> _TASK PROMPT_: Take each line below that has "compression" and copy it.

> _PROVIDED DATA_:

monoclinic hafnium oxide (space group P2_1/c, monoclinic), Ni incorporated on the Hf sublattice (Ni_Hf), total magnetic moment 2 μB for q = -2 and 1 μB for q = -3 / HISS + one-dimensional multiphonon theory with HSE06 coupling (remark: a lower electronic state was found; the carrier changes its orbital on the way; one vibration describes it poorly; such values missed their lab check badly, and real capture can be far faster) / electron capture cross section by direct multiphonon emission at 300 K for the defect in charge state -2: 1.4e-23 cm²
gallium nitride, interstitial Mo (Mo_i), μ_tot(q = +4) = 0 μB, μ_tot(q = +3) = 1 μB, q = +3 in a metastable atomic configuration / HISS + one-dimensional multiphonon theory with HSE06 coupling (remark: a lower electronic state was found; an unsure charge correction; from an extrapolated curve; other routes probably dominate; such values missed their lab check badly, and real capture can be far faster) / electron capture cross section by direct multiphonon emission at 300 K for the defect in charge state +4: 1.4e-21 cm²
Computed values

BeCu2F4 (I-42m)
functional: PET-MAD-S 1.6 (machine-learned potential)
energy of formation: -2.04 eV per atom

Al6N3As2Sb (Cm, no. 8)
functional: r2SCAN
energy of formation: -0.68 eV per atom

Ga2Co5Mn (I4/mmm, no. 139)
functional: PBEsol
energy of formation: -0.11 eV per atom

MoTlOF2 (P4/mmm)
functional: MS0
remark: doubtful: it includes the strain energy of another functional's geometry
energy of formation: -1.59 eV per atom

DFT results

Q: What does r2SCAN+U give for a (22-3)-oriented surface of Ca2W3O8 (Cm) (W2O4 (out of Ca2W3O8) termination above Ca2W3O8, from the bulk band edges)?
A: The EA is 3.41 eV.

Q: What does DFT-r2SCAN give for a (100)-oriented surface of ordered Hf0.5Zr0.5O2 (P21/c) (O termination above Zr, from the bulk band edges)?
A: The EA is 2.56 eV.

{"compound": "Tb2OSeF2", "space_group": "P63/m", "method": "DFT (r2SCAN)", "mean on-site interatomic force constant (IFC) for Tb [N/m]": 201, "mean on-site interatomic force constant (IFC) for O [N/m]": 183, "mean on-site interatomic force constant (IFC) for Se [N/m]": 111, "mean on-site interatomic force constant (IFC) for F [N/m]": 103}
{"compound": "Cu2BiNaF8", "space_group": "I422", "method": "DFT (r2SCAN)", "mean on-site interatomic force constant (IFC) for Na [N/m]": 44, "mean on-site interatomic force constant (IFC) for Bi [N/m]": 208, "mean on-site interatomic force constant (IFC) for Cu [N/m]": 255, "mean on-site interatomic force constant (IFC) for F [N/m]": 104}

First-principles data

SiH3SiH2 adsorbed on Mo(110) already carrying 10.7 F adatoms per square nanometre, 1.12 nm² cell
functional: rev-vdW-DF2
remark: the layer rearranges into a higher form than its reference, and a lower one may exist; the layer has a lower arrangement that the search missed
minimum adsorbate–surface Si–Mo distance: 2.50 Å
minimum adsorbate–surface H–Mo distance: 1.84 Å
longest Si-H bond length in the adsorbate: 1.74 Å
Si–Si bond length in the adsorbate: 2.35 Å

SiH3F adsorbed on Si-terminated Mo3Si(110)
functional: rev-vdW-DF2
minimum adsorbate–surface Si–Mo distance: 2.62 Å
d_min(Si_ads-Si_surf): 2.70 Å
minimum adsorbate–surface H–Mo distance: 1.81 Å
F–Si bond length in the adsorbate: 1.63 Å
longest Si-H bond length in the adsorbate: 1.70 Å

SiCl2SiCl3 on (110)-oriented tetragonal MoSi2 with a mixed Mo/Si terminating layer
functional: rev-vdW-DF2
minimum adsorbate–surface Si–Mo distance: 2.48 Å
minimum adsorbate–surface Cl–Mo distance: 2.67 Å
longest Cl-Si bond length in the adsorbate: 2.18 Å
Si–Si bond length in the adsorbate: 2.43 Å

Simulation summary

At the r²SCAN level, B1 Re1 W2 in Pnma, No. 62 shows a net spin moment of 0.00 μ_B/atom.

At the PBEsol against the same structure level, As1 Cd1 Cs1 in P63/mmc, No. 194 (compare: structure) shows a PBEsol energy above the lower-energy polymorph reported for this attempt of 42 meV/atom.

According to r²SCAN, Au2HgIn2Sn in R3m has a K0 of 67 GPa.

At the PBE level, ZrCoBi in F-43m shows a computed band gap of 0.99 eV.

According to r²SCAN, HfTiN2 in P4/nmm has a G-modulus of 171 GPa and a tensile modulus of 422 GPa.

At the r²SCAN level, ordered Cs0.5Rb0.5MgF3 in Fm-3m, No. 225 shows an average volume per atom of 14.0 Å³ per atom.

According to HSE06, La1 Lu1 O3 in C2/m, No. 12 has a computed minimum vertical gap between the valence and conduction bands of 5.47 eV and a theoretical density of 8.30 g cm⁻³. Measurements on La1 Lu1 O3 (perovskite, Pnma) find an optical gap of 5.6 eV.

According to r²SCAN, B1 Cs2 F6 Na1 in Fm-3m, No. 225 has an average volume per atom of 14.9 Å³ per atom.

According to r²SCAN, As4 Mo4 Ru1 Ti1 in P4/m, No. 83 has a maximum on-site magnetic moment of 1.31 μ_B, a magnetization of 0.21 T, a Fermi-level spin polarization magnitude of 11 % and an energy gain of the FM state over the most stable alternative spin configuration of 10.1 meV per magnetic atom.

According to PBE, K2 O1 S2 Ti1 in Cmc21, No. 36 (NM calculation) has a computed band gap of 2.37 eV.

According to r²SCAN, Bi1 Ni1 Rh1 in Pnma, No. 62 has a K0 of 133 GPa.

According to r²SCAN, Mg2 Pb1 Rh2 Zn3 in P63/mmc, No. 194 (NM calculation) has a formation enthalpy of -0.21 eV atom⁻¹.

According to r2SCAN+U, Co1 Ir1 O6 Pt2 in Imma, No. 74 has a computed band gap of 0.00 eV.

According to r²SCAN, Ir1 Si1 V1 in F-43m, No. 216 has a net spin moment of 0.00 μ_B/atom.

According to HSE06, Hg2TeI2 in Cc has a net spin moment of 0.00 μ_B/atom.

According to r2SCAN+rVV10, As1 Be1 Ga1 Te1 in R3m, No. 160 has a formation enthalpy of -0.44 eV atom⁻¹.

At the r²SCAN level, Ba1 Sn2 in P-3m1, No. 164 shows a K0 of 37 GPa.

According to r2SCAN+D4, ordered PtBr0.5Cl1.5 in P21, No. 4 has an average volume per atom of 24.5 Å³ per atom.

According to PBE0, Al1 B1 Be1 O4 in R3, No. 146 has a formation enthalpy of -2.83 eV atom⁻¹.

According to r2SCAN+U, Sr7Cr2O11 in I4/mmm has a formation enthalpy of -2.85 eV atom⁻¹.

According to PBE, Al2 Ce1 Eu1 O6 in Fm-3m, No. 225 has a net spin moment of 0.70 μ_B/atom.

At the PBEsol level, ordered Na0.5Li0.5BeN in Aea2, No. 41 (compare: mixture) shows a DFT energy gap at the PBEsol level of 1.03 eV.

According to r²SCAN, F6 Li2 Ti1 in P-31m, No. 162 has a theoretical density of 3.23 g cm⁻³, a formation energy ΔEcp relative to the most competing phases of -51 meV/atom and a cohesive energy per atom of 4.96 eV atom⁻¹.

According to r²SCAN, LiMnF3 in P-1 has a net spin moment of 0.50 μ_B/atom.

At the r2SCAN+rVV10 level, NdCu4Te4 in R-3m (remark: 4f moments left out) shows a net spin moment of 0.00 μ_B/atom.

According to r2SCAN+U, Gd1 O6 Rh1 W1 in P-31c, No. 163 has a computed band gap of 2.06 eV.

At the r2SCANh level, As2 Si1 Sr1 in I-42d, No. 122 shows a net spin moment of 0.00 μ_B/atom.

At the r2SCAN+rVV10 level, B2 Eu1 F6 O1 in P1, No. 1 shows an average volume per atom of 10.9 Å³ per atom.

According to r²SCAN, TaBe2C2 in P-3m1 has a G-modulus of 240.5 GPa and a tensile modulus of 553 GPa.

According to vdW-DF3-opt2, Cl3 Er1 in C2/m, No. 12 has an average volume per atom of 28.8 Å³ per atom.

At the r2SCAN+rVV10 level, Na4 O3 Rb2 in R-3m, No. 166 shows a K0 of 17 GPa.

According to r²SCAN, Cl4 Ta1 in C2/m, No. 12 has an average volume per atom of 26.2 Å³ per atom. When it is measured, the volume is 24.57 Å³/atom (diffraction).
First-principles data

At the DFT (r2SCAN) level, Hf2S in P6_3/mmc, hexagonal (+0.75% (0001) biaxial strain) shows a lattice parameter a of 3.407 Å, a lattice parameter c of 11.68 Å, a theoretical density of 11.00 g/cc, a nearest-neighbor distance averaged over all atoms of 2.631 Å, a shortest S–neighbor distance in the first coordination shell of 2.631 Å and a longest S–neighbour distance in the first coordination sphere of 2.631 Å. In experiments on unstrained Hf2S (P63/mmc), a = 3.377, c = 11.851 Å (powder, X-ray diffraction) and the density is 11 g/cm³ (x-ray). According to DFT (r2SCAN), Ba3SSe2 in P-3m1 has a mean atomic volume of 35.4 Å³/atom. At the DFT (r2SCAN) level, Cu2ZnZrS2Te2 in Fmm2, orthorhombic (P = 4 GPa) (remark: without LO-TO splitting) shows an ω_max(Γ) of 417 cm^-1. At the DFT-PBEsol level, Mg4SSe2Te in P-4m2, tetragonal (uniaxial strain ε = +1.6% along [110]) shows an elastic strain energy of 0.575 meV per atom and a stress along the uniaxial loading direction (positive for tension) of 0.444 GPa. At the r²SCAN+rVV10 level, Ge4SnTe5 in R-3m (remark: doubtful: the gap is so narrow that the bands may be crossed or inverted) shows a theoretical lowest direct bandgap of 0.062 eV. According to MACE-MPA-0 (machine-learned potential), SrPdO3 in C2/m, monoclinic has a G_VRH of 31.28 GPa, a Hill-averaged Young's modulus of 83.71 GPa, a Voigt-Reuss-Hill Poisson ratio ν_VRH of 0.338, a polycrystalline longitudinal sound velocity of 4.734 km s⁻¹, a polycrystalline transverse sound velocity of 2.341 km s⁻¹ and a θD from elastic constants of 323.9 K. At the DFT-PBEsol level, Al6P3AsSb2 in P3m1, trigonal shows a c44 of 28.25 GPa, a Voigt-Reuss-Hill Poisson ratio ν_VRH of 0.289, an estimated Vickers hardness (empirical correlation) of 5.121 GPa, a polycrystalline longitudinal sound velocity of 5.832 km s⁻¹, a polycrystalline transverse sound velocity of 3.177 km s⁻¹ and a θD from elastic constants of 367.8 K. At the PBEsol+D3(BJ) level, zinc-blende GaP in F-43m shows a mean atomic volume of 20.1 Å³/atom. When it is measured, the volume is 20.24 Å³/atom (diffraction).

==

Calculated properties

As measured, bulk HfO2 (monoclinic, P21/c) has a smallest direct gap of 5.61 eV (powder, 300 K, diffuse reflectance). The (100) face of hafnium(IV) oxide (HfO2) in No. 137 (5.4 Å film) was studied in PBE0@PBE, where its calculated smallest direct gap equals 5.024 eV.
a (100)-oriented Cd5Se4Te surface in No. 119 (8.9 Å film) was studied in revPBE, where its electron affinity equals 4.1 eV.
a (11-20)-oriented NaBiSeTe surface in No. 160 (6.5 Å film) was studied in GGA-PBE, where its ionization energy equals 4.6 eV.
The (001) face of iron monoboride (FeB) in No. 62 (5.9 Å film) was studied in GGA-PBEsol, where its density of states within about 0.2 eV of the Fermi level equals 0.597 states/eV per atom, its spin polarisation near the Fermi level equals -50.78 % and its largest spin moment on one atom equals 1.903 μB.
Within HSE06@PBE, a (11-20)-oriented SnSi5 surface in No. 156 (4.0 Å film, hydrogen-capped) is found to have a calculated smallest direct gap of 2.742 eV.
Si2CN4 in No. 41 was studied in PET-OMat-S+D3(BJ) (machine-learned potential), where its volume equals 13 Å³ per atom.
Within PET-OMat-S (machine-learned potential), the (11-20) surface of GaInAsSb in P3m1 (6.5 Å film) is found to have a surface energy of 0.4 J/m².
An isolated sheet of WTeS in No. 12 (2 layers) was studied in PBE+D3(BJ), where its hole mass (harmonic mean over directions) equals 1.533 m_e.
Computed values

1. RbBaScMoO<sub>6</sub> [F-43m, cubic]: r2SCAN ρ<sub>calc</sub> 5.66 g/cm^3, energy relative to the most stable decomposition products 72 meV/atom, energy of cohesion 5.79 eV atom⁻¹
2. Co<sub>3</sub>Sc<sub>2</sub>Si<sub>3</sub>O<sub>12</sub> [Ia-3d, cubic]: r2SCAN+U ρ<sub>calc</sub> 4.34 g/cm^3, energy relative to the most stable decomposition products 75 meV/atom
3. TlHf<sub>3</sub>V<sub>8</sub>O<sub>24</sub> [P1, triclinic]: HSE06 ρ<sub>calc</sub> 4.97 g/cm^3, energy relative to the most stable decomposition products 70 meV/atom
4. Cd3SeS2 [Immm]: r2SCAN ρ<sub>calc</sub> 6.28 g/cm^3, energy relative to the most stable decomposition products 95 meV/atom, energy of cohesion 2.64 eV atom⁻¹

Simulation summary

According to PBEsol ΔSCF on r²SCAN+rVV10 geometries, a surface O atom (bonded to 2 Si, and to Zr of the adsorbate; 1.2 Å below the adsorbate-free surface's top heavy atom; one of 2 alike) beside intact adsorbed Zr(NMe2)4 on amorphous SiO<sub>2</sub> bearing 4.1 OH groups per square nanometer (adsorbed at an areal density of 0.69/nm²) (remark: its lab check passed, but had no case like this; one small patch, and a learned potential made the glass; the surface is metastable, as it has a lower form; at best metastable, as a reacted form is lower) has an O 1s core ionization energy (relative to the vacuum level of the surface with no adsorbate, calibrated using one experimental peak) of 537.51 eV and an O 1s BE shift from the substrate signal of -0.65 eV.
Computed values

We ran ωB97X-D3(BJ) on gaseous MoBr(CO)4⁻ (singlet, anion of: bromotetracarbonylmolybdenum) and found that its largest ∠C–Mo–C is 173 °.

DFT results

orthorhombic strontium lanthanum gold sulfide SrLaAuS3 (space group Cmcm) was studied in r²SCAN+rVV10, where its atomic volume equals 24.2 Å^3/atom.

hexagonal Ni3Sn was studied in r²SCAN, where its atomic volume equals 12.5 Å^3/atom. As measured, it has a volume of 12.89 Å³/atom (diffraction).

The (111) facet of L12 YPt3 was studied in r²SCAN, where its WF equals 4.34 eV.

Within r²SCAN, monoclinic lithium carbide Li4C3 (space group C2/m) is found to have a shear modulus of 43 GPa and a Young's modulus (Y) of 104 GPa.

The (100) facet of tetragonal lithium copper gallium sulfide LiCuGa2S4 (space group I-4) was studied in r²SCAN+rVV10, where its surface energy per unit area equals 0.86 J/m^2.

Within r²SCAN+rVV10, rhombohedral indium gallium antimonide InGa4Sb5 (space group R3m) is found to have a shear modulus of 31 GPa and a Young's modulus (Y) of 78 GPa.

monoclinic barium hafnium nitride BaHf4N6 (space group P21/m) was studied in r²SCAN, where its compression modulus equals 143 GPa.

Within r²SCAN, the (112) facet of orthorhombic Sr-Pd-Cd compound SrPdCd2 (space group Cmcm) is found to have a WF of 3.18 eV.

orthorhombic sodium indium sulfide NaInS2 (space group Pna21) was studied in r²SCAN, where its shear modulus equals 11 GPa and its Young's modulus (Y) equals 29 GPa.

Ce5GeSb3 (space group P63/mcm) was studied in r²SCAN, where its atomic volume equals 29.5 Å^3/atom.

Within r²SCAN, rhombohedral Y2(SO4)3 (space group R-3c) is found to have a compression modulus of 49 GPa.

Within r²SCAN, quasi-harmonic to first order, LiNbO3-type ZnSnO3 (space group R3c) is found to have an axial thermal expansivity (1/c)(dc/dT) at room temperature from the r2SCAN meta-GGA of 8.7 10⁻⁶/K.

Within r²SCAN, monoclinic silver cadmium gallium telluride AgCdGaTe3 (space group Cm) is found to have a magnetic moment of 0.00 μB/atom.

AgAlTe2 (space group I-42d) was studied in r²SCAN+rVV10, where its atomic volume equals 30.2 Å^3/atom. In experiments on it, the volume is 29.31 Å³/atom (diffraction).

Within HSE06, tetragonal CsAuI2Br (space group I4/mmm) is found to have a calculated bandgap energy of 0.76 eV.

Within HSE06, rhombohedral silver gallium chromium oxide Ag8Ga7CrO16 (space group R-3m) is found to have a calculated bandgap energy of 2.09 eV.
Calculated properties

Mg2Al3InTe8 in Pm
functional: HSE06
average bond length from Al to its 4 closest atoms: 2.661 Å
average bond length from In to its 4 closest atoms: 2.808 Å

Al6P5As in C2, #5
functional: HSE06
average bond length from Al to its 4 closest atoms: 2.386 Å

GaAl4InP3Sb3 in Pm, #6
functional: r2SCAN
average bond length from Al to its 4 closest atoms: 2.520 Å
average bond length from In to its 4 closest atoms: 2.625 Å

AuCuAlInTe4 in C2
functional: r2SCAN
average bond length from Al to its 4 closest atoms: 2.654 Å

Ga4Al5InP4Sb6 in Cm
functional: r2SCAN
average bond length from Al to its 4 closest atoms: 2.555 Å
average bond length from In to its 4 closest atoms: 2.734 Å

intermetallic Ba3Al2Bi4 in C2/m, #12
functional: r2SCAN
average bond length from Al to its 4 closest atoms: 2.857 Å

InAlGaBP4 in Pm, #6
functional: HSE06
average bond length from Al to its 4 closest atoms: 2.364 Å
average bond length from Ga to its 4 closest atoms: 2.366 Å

--

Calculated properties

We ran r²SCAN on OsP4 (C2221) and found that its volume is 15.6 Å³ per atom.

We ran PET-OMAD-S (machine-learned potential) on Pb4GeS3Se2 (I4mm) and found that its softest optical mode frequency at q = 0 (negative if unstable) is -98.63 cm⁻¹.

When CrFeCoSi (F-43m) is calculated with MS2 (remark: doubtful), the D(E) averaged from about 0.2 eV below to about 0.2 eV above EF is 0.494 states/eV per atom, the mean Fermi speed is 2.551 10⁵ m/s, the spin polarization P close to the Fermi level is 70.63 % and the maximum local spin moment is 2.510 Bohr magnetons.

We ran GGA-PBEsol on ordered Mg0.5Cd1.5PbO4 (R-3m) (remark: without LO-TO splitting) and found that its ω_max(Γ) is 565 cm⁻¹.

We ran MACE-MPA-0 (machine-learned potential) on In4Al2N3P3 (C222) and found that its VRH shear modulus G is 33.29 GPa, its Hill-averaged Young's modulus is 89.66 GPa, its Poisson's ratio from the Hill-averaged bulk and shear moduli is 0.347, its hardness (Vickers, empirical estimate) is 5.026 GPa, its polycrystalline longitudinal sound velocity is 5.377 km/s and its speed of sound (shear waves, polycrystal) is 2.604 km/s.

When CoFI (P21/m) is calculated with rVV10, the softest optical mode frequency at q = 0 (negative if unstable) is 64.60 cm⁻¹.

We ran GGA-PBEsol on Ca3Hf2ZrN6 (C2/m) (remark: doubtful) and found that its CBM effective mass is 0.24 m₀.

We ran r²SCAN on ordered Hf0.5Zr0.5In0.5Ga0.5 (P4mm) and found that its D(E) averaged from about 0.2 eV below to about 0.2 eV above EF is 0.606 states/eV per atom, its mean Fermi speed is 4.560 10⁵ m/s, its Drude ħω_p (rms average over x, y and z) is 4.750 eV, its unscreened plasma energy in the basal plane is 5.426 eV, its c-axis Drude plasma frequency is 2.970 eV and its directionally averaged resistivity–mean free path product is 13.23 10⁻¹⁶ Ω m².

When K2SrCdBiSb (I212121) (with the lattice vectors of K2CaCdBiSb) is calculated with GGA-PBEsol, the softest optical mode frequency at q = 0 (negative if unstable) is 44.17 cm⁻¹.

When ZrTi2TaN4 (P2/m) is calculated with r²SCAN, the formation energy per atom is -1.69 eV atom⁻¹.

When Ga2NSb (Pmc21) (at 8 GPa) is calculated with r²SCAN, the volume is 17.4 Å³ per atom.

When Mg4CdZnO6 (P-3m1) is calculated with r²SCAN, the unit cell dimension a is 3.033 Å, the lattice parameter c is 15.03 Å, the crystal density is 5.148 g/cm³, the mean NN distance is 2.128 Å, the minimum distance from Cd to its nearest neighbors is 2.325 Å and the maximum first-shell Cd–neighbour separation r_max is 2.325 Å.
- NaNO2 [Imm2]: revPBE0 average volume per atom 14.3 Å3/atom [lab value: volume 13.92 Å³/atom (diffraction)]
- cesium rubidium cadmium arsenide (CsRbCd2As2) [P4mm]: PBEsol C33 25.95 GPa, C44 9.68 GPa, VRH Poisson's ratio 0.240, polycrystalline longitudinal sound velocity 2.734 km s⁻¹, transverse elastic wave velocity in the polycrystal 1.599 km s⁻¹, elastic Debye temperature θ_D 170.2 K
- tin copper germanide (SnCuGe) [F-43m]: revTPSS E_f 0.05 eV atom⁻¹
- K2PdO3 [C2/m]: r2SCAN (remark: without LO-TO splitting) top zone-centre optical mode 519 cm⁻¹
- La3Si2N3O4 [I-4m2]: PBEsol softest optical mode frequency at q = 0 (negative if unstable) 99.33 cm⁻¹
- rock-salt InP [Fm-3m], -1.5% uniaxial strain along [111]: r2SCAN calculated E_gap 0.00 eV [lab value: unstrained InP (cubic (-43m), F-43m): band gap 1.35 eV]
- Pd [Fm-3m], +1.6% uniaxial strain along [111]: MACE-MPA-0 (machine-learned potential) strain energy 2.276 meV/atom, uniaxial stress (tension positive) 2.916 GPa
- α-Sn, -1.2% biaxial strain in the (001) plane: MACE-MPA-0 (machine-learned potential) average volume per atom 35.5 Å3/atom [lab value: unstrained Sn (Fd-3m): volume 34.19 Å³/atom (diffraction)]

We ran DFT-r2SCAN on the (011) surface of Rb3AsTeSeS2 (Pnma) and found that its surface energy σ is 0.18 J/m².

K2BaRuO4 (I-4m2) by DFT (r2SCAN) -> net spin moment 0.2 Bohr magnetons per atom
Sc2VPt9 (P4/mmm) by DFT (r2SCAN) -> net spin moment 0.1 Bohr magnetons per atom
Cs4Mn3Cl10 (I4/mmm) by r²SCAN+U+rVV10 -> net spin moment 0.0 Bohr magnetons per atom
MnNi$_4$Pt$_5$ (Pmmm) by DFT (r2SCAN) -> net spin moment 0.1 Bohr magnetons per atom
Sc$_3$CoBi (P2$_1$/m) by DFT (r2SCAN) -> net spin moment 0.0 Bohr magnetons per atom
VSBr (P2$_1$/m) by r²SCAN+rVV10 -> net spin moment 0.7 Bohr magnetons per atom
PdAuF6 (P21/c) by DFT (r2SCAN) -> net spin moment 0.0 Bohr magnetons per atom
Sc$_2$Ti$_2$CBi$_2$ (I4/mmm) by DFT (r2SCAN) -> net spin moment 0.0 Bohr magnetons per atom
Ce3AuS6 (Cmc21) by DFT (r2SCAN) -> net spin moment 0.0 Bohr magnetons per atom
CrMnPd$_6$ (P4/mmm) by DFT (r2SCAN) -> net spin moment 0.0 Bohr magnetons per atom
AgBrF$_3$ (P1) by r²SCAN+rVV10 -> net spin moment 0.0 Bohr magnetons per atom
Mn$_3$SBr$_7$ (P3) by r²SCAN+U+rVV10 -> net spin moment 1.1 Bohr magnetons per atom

> _ANSWER SPACE_:
monoclinic barium hafnium nitride BaHf4N6 (space group P21/m) was studied in r²SCAN, where its compression modulus equals 143 GPa.
Within r²SCAN, rhombohedral Y2(SO4)3 (space group R-3c) is found to have a compression modulus of 49 GPa.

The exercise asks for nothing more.